Friday, November 14, 2008

Obama & Tennis

Now that everything has settled with the US election I guess I should join the tens of thousands of other bloggers to voice my opinion on the results. First of all I was not really following the candidate's positions on issues. After all, I am not American so I was not really concerned with their policies regarding economics, social services, housing etc. I guess I should have cared about their stances on the economy given that their decisions would reverberate throughout the world's economy, but at the end of the day me caring or not caring is not going to have an impact on their policies.

I did however get caught up with the drama. The changing poll results, the shifting media focus from Obama to Palin to Obama again, the battleground states, the subtle racial, gender and religious undertones (will whites vote for Obama? Is McCain "Conservative Christian" enough? Will Hillary voters shift to Palin? The accusations that Obama is a Muslim.). I'm not even American and I can give you off of the top of my head the electoral votes for probably 20 states. What a bizarre election it was. I really liked how early on a guy on the street was talking to a reporter and said something to the effect of "minorities feel really charged about this election because for the first time you can vote for someone other than a rich white man".

So am I happy with the result? I would have to say that yes I am. Not because I am sure Obama has better policies, more because if I were an American I would have probably voted for him. Actually the truth is I would have voted for anyone who stood a chance of defeating McCain/Palin. Palin was a very conservative Christian who I believe was in favour of teaching creationism as a scientific alternative to evolution, and for that alone there is no way I could have voted for them. So Obama it is!

Obama has a tough job ahead of him and he is entering the presidency at a time when his country is really in a mess. On the bright side that makes his chance for reelection better since after four years it is highly unlikely things will have gotten worse so he will be able to take some credit for improving things (even if nothing he did caused the improvements).

I also forgot to mention that the season-ending women's tennis championships were in Doha a week ago. Thus I got to see the top eight women play which was awesome considering my tickets in the middle stands cost QR20 (~US$5.50). I saw Venus& Serena, Jelena Jankovic, Elena Dementieva, Vera Zvonareva. No Sharapova though, she had to pull out of the tournament due to injury. By and large the tennis was good but I did not get to see the finals since I had to leave for Dubai that day.

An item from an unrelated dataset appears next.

When vacancy-ordered double perovskite cesium tellurium iodide is calculated with HSE06@PBE, the calculated bandgap is 1.76 eV. Experiment gives it a band gap of 1.5 eV (indirect). We ran DFT-r2SCAN on Ti6CN5 (C2/m) (+1.5% biaxial strain in the (100) plane) and found that its lattice parameter along the a axis is 5.182 angstrom, its unit-cell parameter b is 9.161 angstrom, its c is 5.291 angstrom, its density is 5.194 g/cm3, its average distance from each atom to its closest neighbor is 2.116 angstrom and its d_min(N–first shell) is 2.129 angstrom. We ran DFT (LDA) on orthorhombic GeTiO4 (No. 65) and found that its V/N is 9.6 Å³ per atom. When tetragonal W2TeO9 (No. 123) ((001) in-plane biaxial strain of +1%) is calculated with PET-OMAD-S (machine-learned potential), the energy relative to the unstrained structure is 4.776 meV per atom and the average in-plane stress (σxx + σyy)/2 (tensile > 0) is 5.272 GPa. We ran PET-OMat-S (machine-learned potential) on rhombohedral Li2GeTeO6 (No. 146) and found that its V/N is 9.8 Å³ per atom. When MgAl7 (R-3m) is calculated with DFT (LDA), the density is 2.691 g/cm3, the average distance from each atom to its closest neighbor is 2.806 angstrom, the lattice parameter along the a axis is 2.870 angstrom, the c is 55.34 angstrom and the mean distance between the magnesium site and the 12 closest atoms is 2.915 angstrom. When GaScO3 (Cm) is calculated with MACE-MPA-0+D3(BJ) (machine-learned potential), the formation energy per atom is -2.84 eV/atom. When NbW2Mo (Pmmm) is calculated with PET-OMat-S (machine-learned potential), the formation energy per atom is -0.06 eV/atom. We ran DFT-PBE on RbInSn2O6 (I-42m) (at 4 GPa) and found that its V/N is 13.1 Å³ per atom. When orthorhombic ZrW2TaSi8 (No. 21) is calculated with PET-OMat-S (machine-learned potential), the V/N is 14.6 Å³ per atom. We ran DFT-r2SCAN on TaSF2 (P4/mmm) (+2% biaxial strain in the (001) plane, other dimensions held) and found that its N(E) within ~0.2 eV of EF is 0.504 states/eV per atom and its mean Fermi speed is 4.733 10⁵ m/s. We ran PBE+U on LaYCo2O6 (P-3m1) (remark: not the ground state) and found that its net magnetic moment μ is 0.80 μB/atom. When a sheet of HfSSe (+0.8% uniaxial strain along a shortest lattice vector) is calculated with HSE06@PBE, the calculated Eg (direct) is 2.510 eV. We ran DFT-PBE on triclinic ordered AlTa0.5Nb0.5N2O (No. 1) (uniaxial [100] strain of -0.8%) and found that its lattice parameter along the a axis is 5.408 angstrom, its unit-cell parameter b is 5.845 angstrom, its c is 5.854 angstrom, its density is 4.186 g/cm3, its average distance from each atom to its closest neighbor is 1.836 angstrom and its d_min(N–first shell) is 1.864 angstrom. When a two-dimensional structure of InBCO is calculated with DFT-r2SCAN (remark: doubtful), the VBM depth below vacuum is 7.44 eV. When Ta3VS10 (P4mm) (at 2 GPa) is calculated with DFT-PBE, the lattice parameter along the a axis is 6.393 angstrom, the c is 10.96 angstrom, the density is 3.389 g/cm3, the average distance from each atom to its closest neighbor is 2.264 angstrom, the d_min(Ta–first shell) is 2.216 angstrom and the maximum first-shell bond length around tantalum is 2.345 angstrom. When cubic ThNi2 (No. 227) is calculated with DFT-PBEsol (remark: without LO-TO splitting), the highest phonon wavenumber at q = 0 (without LO–TO splitting) is 251 cm⁻¹. When tetragonal TiTaN2 (No. 123) is calculated with DFT-r2SCAN, the calculated bandgap is 0.00 eV. When tetragonal ordered In0.5Ga0.5P (No. 115) (lattice parameters set to InGaAs2 values) is calculated with PET-OMAD-S (machine-learned potential), the lowest zone-centre optic mode frequency (negative when imaginary) is 81.17 cm⁻¹. When cubic In6NI3 (No. 225) is calculated with PET-MAD-S 1.6 (machine-learned potential), the formation energy per atom is 0.09 eV/atom. When monoclinic ordered GeS0.125Se0.875 (No. 6) ((001) in-plane biaxial strain of -1.2%) is calculated with rev-vdW-DF2, the lattice parameter along the a axis is 4.340 angstrom, the unit-cell parameter b is 7.635 angstrom, the c is 11.02 angstrom, the density is 5.301 g/cm3, the average distance from each atom to its closest neighbor is 2.556 angstrom and the d_min(S–first shell) is 2.453 angstrom. We ran WC on tetragonal Sr2FeTaO6 (No. 123) and found that its net magnetic moment μ is 0.38 μB/atom. When hexagonal Zn3InPAs2 (No. 187) is calculated with DFT-PBEsol, the N(E) within ~0.2 eV of EF is 0.436 states/eV per atom. We ran DFT (LDA) on WS3 (P4/ncc) and found that its calculated Eg (direct) is 0.811 eV.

There were three things about the tournament that were annoying though.

The first was people who brought babies to the tennis matches. Seriously, people actually brought their babies to an event where you have to remain silent while players are serving. The tickets specifically state that no one under two would be allowed into the stadium but obviously it had not been enforced. Not surprisingly at least once each evening someone had to run out of the stadium with their screaming baby. I do not think you would ever see that at any other major tennis tournament. Leave the babies and toddlers at home people!! With any luck next year security will enforce the "no one under 2" policy. Maybe it should be no one under 4. (And before anyone starts thinking that it was Arabs most of the people with the babies were Westerners)

The second was groups of schoolkids aged around 7-9 on some kind of evening field trip. Do you remember what field trips were like when you were that young? Right, we were all noisily laughing and chatting with our friends. And these kids were no exception. At one point both players stopped and stared at the umpire, who had to specifically tell the children to be quiet. Remember this tournament is broadcast by at least 20 major networks, so do have to stop play for something like that would be a real embarrassment for Qatar. The Qataris knew it as well, because after the umpire's comments security guards were up there in a flash keeping an eye on the kids for the rest of the set, and they were gone by the next set. There was another group of school kids the next night that security was there right from the get-go to keep them quiet.

The third was the distribution of tickets. At no point in time in the three nights I was there was the stadium more than 40% full, yet there were people waiting outside hoping to get tickets but the ticket booth didn't have any to sell. I know this because a friend of mine wound up with four extra tickets so went out front of the ticket booth and announced "who wants tickets?". 10 people surrounded him immediately. (By the way he sold the tickets at face value, he wasn't scalping). Obviously Qatar needs to take a look at this issue to try to figure out how to get more people in the seats. Since tickets for the middle and upper sections were so cheap (QR20 and QR10) I assume people were just buying a whole bunch and then not being too worried if they could/couldn't make it. But if the organisers make the tickets more expensive they probably won't sell them all so it is a bit of a conrundrum.

Now despite my comments above I have to say that this tournament was the best run out of the four major ones I have attended in Doha. Obviously the Qataris have been learning from previous tournaments and improving things. Hopefully next year's tournament will be even better.

And congrats to Venus Williams for winning. It was a shame that in her match with Serena that Serena's game fell apart in the last two sets (5-7, 6-0, 6-1) but it was still great to watch them.